• What you have to do
In the passage below about Fan Club and Pro Arts, which five things does the sentence starting with "After all" say Pro Arts did? List them all.

• Provided passage
So without further ado, we issued Bill Krupnick his $4,000.oo bonus check and Bill left the Fan Club facility.
Madigan had estimate that Fan Club had about $60,000.oo in Accounts Payable and nearly that much in inventory so the money paid to Krupnick washed each other and Fan Club was for all purposes an "on-going business."
After Krupnick left the business, Mike, John and I had another meeting in which both Mike and John expressed their concerns about the new Sales Managers that I had hired in September of 1977.
Since I had tried to train them in each of their potential markets, they did not have any real opportunity to sell the markets since December is a poor month to try and see any buyers. The buyers are trying to sell those items they purchased earlier in hopes that Christmas will be good and their items would be sold.
Yet, while I was in Europe, the three men had discussions with Mike and indicated that they were confused about their responsibilities. Since Pro Arts knew that 1978 would generate 1,800 permanent racks with K-Mart alone, Mike and John felt that I was too unorganized to handle the sales for Pro Arts any longer and that Mike with his great organizational skills would make a better head for the sales department.
K-Mart had indeed proven to be the "key" to the permanent rack business. Since the news that Pro Arts got a nationwide distribution deal with K-Mart, all of the other sales representatives began beating the bushes to get their chain accounts to take the Pro Arts poster program.
Jeff Cohen, Photo-Liths President, stated to me several times that anyone could sell a Pro Arts poster program.
After all, Pro Arts paid all freight into the stores; Exchanged non-selling posters for new salable posters; provided a free poster rack for their exclusive usage; obtained the vast majority of all worthy licensed properties and sold the program at 20% below the normal wholesale price!

• Exercise data
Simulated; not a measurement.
{"property": "energy of slip along a plane", "host": "RuGa", "host_structure": "B2", "slip": "slip by 1/2[1 -1 1] on (1 1 0)", "series": ["The slip by 1/2[1 -1 1] on (1 1 0) in B2 crystals", "Slip in B2 RuGa"], "definition": "It's the generalised stacking-fault energy: the excess over the perfect crystal, for each unit of area, as the crystal above a plane slips on that below. Its highest value is the unstable fault energy, and isn't a dislocation's Peierls barrier. On the straight path the atoms and the cell relax only along the normal. On the free path they also relax sideways, at right angles to the vector. No atom relaxes along the vector, and the plane keeps its smallest cell, so a lower route may exist.", "method": "r²SCAN, with plane waves and PAW, in a leaning periodic cell of 20 atoms with no vacuum, and one slip plane in its 21 Å. The learned potential PET-MAD mapped 99 shifts, up to 0.9 Å to either side of the straight path. Its lowest route gave the free path's starts. The plane waves faded out smoothly about a cutoff of 450 eV, with Gaussian smearing of 0.2 eV, and energies are taken to zero width. It was relaxed on 11×8×2 k-points, and its energy is on 19×13×2. The DFT code's search for lower electronic states ran on each final structure, and included magnetic ones. PBEsol, RPBE and LDA repeated the highest points and the end as single points on r²SCAN's structures, at 360, 360 and 360 eV. The structures were scaled by 0.997 for PBEsol, 1.017 for RPBE and 0.989 for LDA, which brings the pure host to that functional's own volume. There is no spin–orbit coupling, and no vibration or temperature. Neighbours are listed out to 3.17 Å, or to 1.22 times the nearest one's distance if that is more.", "known_errors": "The energy of slip hasn't been checked against measurements. Cells half as long again moved six curves' tops by 0.3% on average. A search on a wider grid, with about four times the points, found no lower unbroken path for any of 20 curves drawn at random. A stable fault at a curve's end is good to about 5 mJ/m² or 3%. A metal's expansion can be 0.05 Å off, as it's relaxed on the coarser mesh.", "doubts": ["Some of these results are doubtful; see the notes after them."], "geometry_r2SCAN": {"vector_in_the_printed_cells_ang": [-1.499, -2.12, 0.0], "its_length_ang": 2.597, "gap_between_the_atomic_planes_ang": 2.12}, "straight_path": {"highest_energy_mJ_per_m2": {"r2SCAN": 845, "PBEsol": 832, "RPBE": 702, "LDA": 858}, "agreement": "The methods agree on the sign. They span 156, or 19% of their mean size.", "its_share_of_the_vector": 0.5, "steepest_slope_r2SCAN_GPa": 10.33, "curve_r2SCAN": {"share_of_the_vector": [0.1, 0.2, 0.3, 0.4, 0.5, 0.6, 0.7, 0.8, 0.9, 1.0], "energy_mJ_per_m2": [102, 343, 594, 768, 845, 799, 703, 648, 642, 648], "restoring_stress_GPa": [7.39, 10.33, 8.76, 5.18, 0.42, -2.89, -3.11, -0.99, 0.07, 0.0], "expansion_along_the_normal_ang": [0.02, 0.06, 0.11, 0.15, 0.17, 0.18, 0.18, 0.18, 0.19, 0.19], "largest_moment_muB": [0.0, 0.0, 0.22, 0.29, 0.0, 0.0, 0.0, 0.0, 0.0, 0.0], "shortest_distance_across_the_plane_ang": ["Ga–Ru 2.54", "Ru–Ga 2.54", "Ru–Ga 2.57", "Ga–Ru 2.60", "Ru–Ru 2.56", "Ru–Ru 2.50", "Ru–Ru 2.48", "Ru–Ru 2.50", "Ru–Ru 2.56", "Ru–Ru 2.64"]}, "at_the_highest_point_r2SCAN": {"on_the_coarser_mesh_mJ_per_m2": 864, "nearest_inequivalent_atoms": [{"element": "Ru", "height_ang": -3.22, "neighbours_ang": "2 Ga at 2.558, 6 Ga at 2.598, 2 Ru at 2.992, 2 Ru at 2.999, 2 Ru at 3.032", "bader_charge_e": -0.57}, {"element": "Ga", "height_ang": -3.22, "neighbours_ang": "6 Ru at 2.596, 2 Ru at 2.630, 2 Ga at 2.961, 2 Ga at 2.999, 2 Ga at 3.005", "bader_charge_e": 0.54}, {"element": "Ga", "height_ang": -1.15, "neighbours_ang": "2 Ru at 2.558, 4 Ru at 2.599, 1 Ru at 2.639, 1 Ga at 2.722, 2 Ga at 2.961, 2 Ga at 2.999", "bader_charge_e": 0.47}, {"element": "Ru", "height_ang": -1.05, "neighbours_ang": "1 Ru at 2.558, 4 Ga at 2.599, 2 Ga at 2.630, 1 Ga at 2.639, 2 Ru at 2.999, 2 Ru at 3.032", "bader_charge_e": -0.44}, {"element": "Ru", "height_ang": 1.15, "neighbours_ang": "1 Ru at 2.558, 4 Ga at 2.599, 2 Ga at 2.630, 1 Ga at 2.639, 2 Ru at 2.999, 2 Ru at 3.032", "bader_charge_e": -0.44}, {"element": "Ga", "height_ang": 3.31, "neighbours_ang": "6 Ru at 2.596, 2 Ru at 2.630, 2 Ga at 2.961, 2 Ga at 2.999, 2 Ga at 3.005", "bader_charge_e": 0.54}], "cell_ang": [[2.999, 0.0, 0.0], [0.0, 4.241, 0.0], [-0.75, -1.06, 21.375]], "atoms_ang": ["Ru 0.000 2.120 1.044", "Ga 1.499 0.000 1.042", "Ru 0.000 0.000 3.161", "Ga 1.499 2.120 3.166", "Ru 0.000 2.120 5.290", "Ga 1.499 0.000 5.279", "Ru 0.000 0.000 7.402", "Ga 1.499 2.120 7.408", "Ru 0.000 2.120 9.569", "Ga 1.499 0.000 9.474", "Ru 2.249 3.181 11.772", "Ga 0.750 1.060 11.866", "Ru 2.249 1.060 13.939", "Ga 0.750 3.181 13.933", "Ru 2.249 3.181 16.050", "Ga 0.750 1.060 16.062", "Ru 2.249 1.060 18.180", "Ga 0.750 3.181 18.174", "Ru 2.249 3.181 20.297", "Ga 0.750 1.060 20.299"]}}, "free_path": {"highest_energy_mJ_per_m2": {"r2SCAN": 672, "PBEsol": 702, "RPBE": 578, "LDA": 708}, "agreement": "The methods agree on the sign. They span 130, or 20% of their mean size.", "its_share_of_the_vector": 0.4, "curve_r2SCAN": {"share_of_the_vector": [0.1, 0.2, 0.3, 0.4, 0.5, 0.6, 0.7, 0.8, 0.9, 1.0], "energy_mJ_per_m2": [94.3, 333, 589, 672, 618, 506, 385, 372, 523, 645], "restoring_stress_GPa": [7.05, 10.48, 7.51, 0.38, -2.97, -4.92, -3.37, 2.98, 7.26, -0.01], "expansion_along_the_normal_ang": [0.01, 0.05, 0.12, 0.2, 0.22, 0.19, 0.16, 0.15, 0.17, 0.19], "move_to_the_side_ang": [0.04, 0.02, -0.13, -0.4, -0.48, -0.43, -0.42, -0.43, -0.34, 0.0], "shortest_distance_across_the_plane_ang": ["Ru–Ga 2.56", "Ru–Ga 2.56", "Ga–Ru 2.53", "Ga–Ru 2.49", "Ga–Ru 2.49", "Ga–Ru 2.52", "Ru–Ga 2.57", "Ru–Ru 2.64", "Ru–Ru 2.58", "Ru–Ru 2.64"]}, "at_the_highest_point_r2SCAN": {"on_the_coarser_mesh_mJ_per_m2": 689, "nearest_inequivalent_atoms": [{"element": "Ru", "height_ang": -3.24, "neighbours_ang": "1 Ga at 2.547, 1 Ga at 2.557, 3 Ga at 2.594, 3 Ga at 2.598, 1 Ru at 2.968, 1 Ru at 2.974, 2 Ru at 2.999, 1 Ru at 3.040, 1 Ru at 3.066", "bader_charge_e": -0.57}, {"element": "Ga", "height_ang": -3.19, "neighbours_ang": "4 Ru at 2.597, 1 Ru at 2.600, 2 Ru at 2.607, 1 Ru at 2.634, 1 Ga at 2.922, 1 Ga at 2.932, 2 Ga at 2.999, 1 Ga at 3.026, 1 Ga at 3.032", "bader_charge_e": 0.55}, {"element": "Ga", "height_ang": -1.17, "neighbours_ang": "1 Ru at 2.488, 1 Ru at 2.547, 2 Ru at 2.559, 2 Ru at 2.601, 1 Ru at 2.640, 1 Ga at 2.922, 1 Ga at 2.932, 2 Ga at 2.999, 1 Ga at 3.037", "bader_charge_e": 0.47}, {"element": "Ru", "height_ang": -1.04, "neighbours_ang": "1 Ga at 2.488, 1 Ga at 2.561, 2 Ga at 2.601, 1 Ga at 2.607, 1 Ga at 2.634, 1 Ga at 2.640, 1 Ru at 2.873, 2 Ru at 2.999, 1 Ru at 3.040, 1 Ru at 3.066", "bader_charge_e": -0.45}, {"element": "Ru", "height_ang": 1.17, "neighbours_ang": "1 Ga at 2.488, 1 Ga at 2.562, 2 Ga at 2.601, 1 Ga at 2.607, 2 Ga at 2.637, 1 Ru at 2.873, 2 Ru at 2.999, 1 Ru at 3.041, 1 Ru at 3.066", "bader_charge_e": -0.45}, {"element": "Ga", "height_ang": 1.31, "neighbours_ang": "1 Ru at 2.488, 1 Ru at 2.547, 1 Ru at 2.556, 1 Ru at 2.562, 2 Ru at 2.601, 1 Ru at 2.639, 1 Ga at 2.922, 1 Ga at 2.932, 2 Ga at 2.999, 1 Ga at 3.037", "bader_charge_e": 0.47}], "cell_ang": [[2.999, 0.0, 0.0], [0.0, 4.241, 0.0], [-0.924, -0.619, 21.41]], "atoms_ang": ["Ru 0.001 2.120 1.023", "Ga 1.500 0.000 1.008", "Ru 0.002 -0.002 3.126", "Ga 1.500 2.120 3.149", "Ru -0.003 2.123 5.274", "Ga 1.498 0.001 5.240", "Ru 0.002 -0.001 7.356", "Ga 1.504 2.117 7.403", "Ru 0.028 2.101 9.552", "Ga 1.493 0.004 9.420", "Ru 2.046 3.642 11.770", "Ga 0.580 1.498 11.902", "Ru 2.072 1.503 13.967", "Ga 0.571 3.625 13.920", "Ru 2.078 3.620 16.048", "Ga 0.576 1.501 16.082", "Ru 2.072 1.504 18.197", "Ga 0.574 3.623 18.173", "Ru 2.073 3.623 20.300", "Ga 0.575 1.502 20.315"]}}, "energy_at_the_straight_path's_end_mJ_per_m2": {"r2SCAN": 648, "PBEsol": 636, "RPBE": 542, "LDA": 677}, "perfect_crystal_r2SCAN": {"space_group": "Pm-3m (221)", "unstrained_cell_to_which_the_indices_refer": {"a_ang": 2.999, "b_ang": 2.999, "c_ang": 2.999, "alpha": 90.0, "beta": 90.0, "gamma": 90.0}, "bulk_modulus_at_fixed_shape_and_sites_GPa": 225, "atoms": [{"element": "Ru", "neighbours_ang": "8 Ga at 2.597, 6 Ru at 2.999", "bader_charge_e": -0.55}, {"element": "Ga", "neighbours_ang": "8 Ru at 2.597, 6 Ga at 2.999", "bader_charge_e": 0.55}]}, "notes_on_the_results": {"doubts": ["For 1 of the structures r²SCAN's search found a state with moments on most atoms of an element, of up to 0.2 μB, and up to 0.0 meV an atom lower. The host isn't a magnet, so that was taken as the functional's error, and the state without spin is given. Other structures kept more local moments, so their energies may be too low against these.", "r²SCAN gave atoms moments of up to 0.29 μB, though the host isn't a magnet. It tends to overstate metals' magnetism."]}, "run_times": ["r²SCAN relaxation of the perfect crystal, in the DFT code (2 atoms): 16 s on 8 vCPUs (AMD EPYC).", "a search of paths of slip on the learned potential PET-MAD (12 atoms): 29 s on 16 vCPUs (AMD EPYC).", "r²SCAN single points of the perfect crystal, in the DFT code (20 atoms): 323 s on 8 vCPUs (Intel Xeon).", "r²SCAN relaxations and single points along a slip, in the DFT code, 3 runs (20 atoms): 586 to 4,788 s each on 16 vCPUs (AMD EPYC 9R45, Intel Xeon 6975P-C).", "PBEsol search for the perfect crystal's volume, in the DFT code (2 atoms): 5 s on 8 vCPUs (AMD EPYC).", "PBEsol single points on r²SCAN's structures, in the DFT code (20 atoms): 499 s on 16 vCPUs (Intel Xeon).", "RPBE search for the perfect crystal's volume, in the DFT code (2 atoms): 6 s on 8 vCPUs (AMD EPYC).", "RPBE single points on r²SCAN's structures, in the DFT code (20 atoms): 1,079 s on 16 vCPUs (Intel Xeon).", "LDA search for the perfect crystal's volume, in the DFT code (2 atoms): 4 s on 8 vCPUs (AMD EPYC).", "LDA single points on r²SCAN's structures, in the DFT code (20 atoms): 330 s on 16 vCPUs (Intel Xeon 6975P-C)."]}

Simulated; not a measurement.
{"material": "amorphous MgO on SiGe", "family": "amorphous insulators on silicon, germanium and other cubic channels", "design": {"channel": "SiGe", "host": "Mg", "guest": null, "share": 0.3, "nitrogen": 0}, "what": "one periodic stack of amorphous MgO and SiGe(001), with two interfaces", "formula": "Mg76Ge44O92Si44", "method": "A stack is periodic, with two abrupt interfaces on SiGe(001), and has no native oxide, interlayer, hydrogen or fixed charge. The insulator has just enough extra anions to take the electrons of the faces' cut bonds. The channel is an unstrained, ordered cell of eight atoms, and not a random alloy. The insulator was melted and quenched between the faces by the learned potential PET-MAD, with every mass set to 25 u, under restraints that keep the channel whole, its back bonds free of anions, the anions apart and the film unpolarised. Then r²SCAN relaxed it for up to about eight steps at one k-point, with the channel's inner planes held, and lined up the two sides by the potentials at their atoms. The insulator's edges are medians over 6 cells of the glass alone, which PET-MAD quenched and r²SCAN relaxed. They are from PBE0 with 1/ε∞ of exact exchange, in one snapshot of PET-MAD's zero-point and 300 K vibrations. The channel's edges are HSE06's at r²SCAN's lattice, with the valence edge raised as spin–orbit coupling raises r²SCAN's. The code is our DFT code, but for the channel's lattice and spin–orbit shift and the glass's ε∞, which are VASP's.", "check_against_measurements": {"summary": "This method failed its check, against internal photoemission from one group on 12 channels and photoemission from seven groups on silicon. Between channels, a change in the insulator's conduction edge over the channel's valence edge was 0.68 eV off (root mean square), where 0.5 was allowed and predicting no change gives 0.70. A change of insulator was 0.69 eV off for electrons, against 0.64, and 0.87 for holes, against 0.92. Without silica, both were about twice as far off as predicting no change. Against internal photoemission, the conduction edges of insulators other than silica lay 0.5 eV too low on silicon, on average, and 0.5 eV too high on germanium. Barriers for holes were 0.7 eV too high on average, and Al₂O₃'s and HfO₂'s on silicon 0.9 to 2.3 eV too high. Nine of the alloy channels weren't compared, SiGe among them. The channel's gap, which the barrier for electrons subtracts, is unchecked, as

• Answer section
- Paid all freight into the stores
- Exchanged non-selling posters for new salable posters
- Provided a free poster rack for the stores' exclusive usage
- Obtained the vast majority of all worthy licensed properties
- Sold the program at 20% below the normal wholesale price